0

I want to compare two text files in Python, and return the lines that are different. My attempt uses difflib, but I'm open to other suggestions. I need to get the lines that are different, as well as the lines that appear in one file but not the other. Order is somewhat important, but if a good solution exists that doesn't take order into consideration, I can let go of that.

The problem is that one file has lines that have multiple trailing characters \t and \n, while the other doesn't; I don't want to consider that as a difference. For other files, the first file has only \n and the other files has \t characters at the end. The lines contain elements that are separated by tabs or spaces, so those are important; I just don't care for the trailing characters \t and \n.

My solution:

from difflib import Differ

with open(file_path) as actual:
    with open(test_file_path) as test:
        differ = Differ()

        for line in differ.compare(actual.readlines(), test.readlines()):
            if line.startswith('-'):
                log.error('EXPECTED:  {}'.format(line[2:]))
            if line.startswith('+'):
                log.error('TEST FILE: {}'.format(line[2:]))

I expect the output to show EXPECTED and TEST FILE lines when there's a difference, and just EXPECTED or just TEST FILE when one contains a line the other doesn't. Right now, I'm seeing a lot of the following types of errors:

00:02:40: ERROR EXPECTED:  Issuer   Type    OBal    Net WAC OTerm   WAM Age GrossCpn    HighRemTerm Grp                                     

00:02:40: ERROR TEST FILE: Issuer   Type    OBal    Net WAC OTerm   WAM Age GrossCpn    HighRemTerm Grp

As you can see (if you highlight it), the first line contains a number of spaces after 'Grp' and the other line doesn't. I want to consider these two lines the same.

I've tried to explicitly specify the tabs and line breaks:

actual_file = actual.readlines()
expected_file = []
for line in actual_file:
    if line[-1] == '\n':
        expected_file.append(line.rstrip('\n').rstrip('\t') + '\n')
    else:
        expected_file.append(line.rstrip('\t'))

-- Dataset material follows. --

First-principles data

cubic copper (Fm-3m, #225), suspended (110)-oriented film, 0.76 nm in thickness,, 6 atomic planes, ordered array of 5.5 H adatoms per nm² on the upper surface
functional: RPBE on rescaled r2SCAN geometries
remark: not checked against measurements
adsorption energy per H atom (against ½ H2, negative if bound, without zero-point energy): -0.06 eV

However, it (a) slows the process down quite a bit, and (b) is required for every file type in a different way, since some files have trailing tabs followed by line breaks, some have just line breaks, and some have nothing at all. If there's no better way, I can strip every line of every trailing tab and linebreak, but it seems like a lot of processing power (I have to run a lot of files) for something that seems fairly easy to resolve.

user2524282
  • 305
  • 1
  • 4
  • 13
  • Consider removing trailing spaces in your line. – lamandy Dec 07 '17 at 05:32
  • @lamandy I may be confusing everything, but if I remove the trailing spaces in the line after the `for line in differ....` statement, it won't do anything since differ already considers those lines different due to the trailing space. Is that incorrect? I suppose I can recreate the original file line by line, removing the trailing spaces, but that seems inefficient. – user2524282 Dec 07 '17 at 05:37
  • Instead of directly passing the line to differ, process both of them to remove trailing spaces before you pass to differ – lamandy Dec 07 '17 at 05:40
  • Right... I've been working on that after your initial comment, and ran into two issues: (1) It slowed the whole thing down quite a bit. Manageable, but noticeable. (2) As I'm going through the rest of the files, I noticed that in some cases, the first file has something like '\t\t\t\t\t\t\n' while the second has '\n', and in other cases the first file just has '\n' while the second file has '\t\t\t\n' and so on. Ideally, I'd like to pass trailing characters to ignore, i.e. \t and \n. I will modify the question to reflect this. – user2524282 Dec 07 '17 at 05:52
  • you are probably trying to solve a trivial problem, which has been overcomplicated. – user1767754 Dec 07 '17 at 07:46

1 Answers1

0

Take a look at string.rstrip() here: https://docs.python.org/2/library/string.html#string.rstrip

string.rstrip() should do exactly what you need by stripping whitespace off the end of a string, while leaving \t and \n characters before the end alone.

Check it out:

>>> import string
>>> s = "This \t is \t a \t line \t\t\t\n\n\n"
>>> print(s)
This     is      a   line



>>>
>>> s = string.rstrip(s)
>>> s
'This \t is \t a \t line'
>>> print(s)
This     is      a   line
>>>

Hope this helps!

Chad Lewis
  • 131
  • 10